The Indian Ocean Craft Triennial reaches out to the region with the aims of achieving cultural learning and exchange. It’s a unique opportunity to build new relationships with craft as the base from which other larger issues are revealed. Geography, diversity, gender politics, dispossession, repossession, environment and sustainability are explored through the triennial with craft as the lens through which artists discuss these issues.
Creative adaptability is the key to successful practice.
While societies globally experience rapid and vast transformations based on technology, innovation, and mass communication, the emotional value of craft and the hand-made is increasing. As studio artists and traditional artisans respond to new circumstances, we witness a re-engagement of contemporary craft by makers willing to sustain the value and benefit of the hand-made in contemporary life.

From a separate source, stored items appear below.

ML-r2SCAN gives Si4 Ta3 Zr2 [P2_1/c] a ρ(300 K) of 34 μΩ-cm.

ML-PBEsol gives Ca1 Li1 P4 Sc4 [P4/nmm] a ρ(300 K) of 31 μΩ-cm.

ML-r2SCAN predicts that As3 Ge20 La32 P1 [P4/mmm] has a ρ(300 K) of 207 μΩ-cm.

ML-PBEsol gives LuVFe2GeB2 [Pm] a ρ(300 K) of 75 μΩ-cm.

ML-r2SCAN gives orthorhombic Y3Ge5 a ρ(300 K) of 128 μΩ-cm.

ML-r2SCAN predicts that Dy1 Fe1 Tc1 [Imma] has a ρ(300 K) of 49 μΩ-cm.

ML-r2SCAN predicts that N5 Pu1 Sn5 [C2/m] has a ρ(300 K) of 72 μΩ-cm.

ML-r2SCAN predicts that Cu2 Ga1 Y1 [P6_3/mmc] has a ρ(300 K) of 25 μΩ-cm.

ML-r2SCAN predicts that Al2 Ga1 Pt3 Rh3 [P4/mmm] has a ρ(300 K) of 16 μΩ-cm.

ML-r2SCAN gives Al1 Ba1 Mg3 [P2_1/m] a ρ(300 K) of 52 μΩ-cm.

ML-r2SCAN predicts that Ga5 La2 Pd10 Sc3 [F-43m] has a ρ(300 K) of 85 μΩ-cm.

ML-PBEsol predicts that Co1 Sn2 Y1 [P3m1] has a ρ(300 K) of 55 μΩ-cm.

Throughout the Indian Ocean region craft objects and artefacts have traditionally been linked to specific uses. Whether on a daily basis, for special ceremonies or acts of worship, rituals of the everyday touch each of us in different ways, for example:
Votive: describing systems and formalities of belief
Family/Utility: objects with their roots in function and domestic use
Shelter: referencing the architectures of physical protection
Adornment: a process of embellishment or beautification.
As we have researched artists and creative craft approaches, a number of sub-themes and messages have emerged strongly, concerning factors, such as: cultural reclamation, socio-political, environment and technology.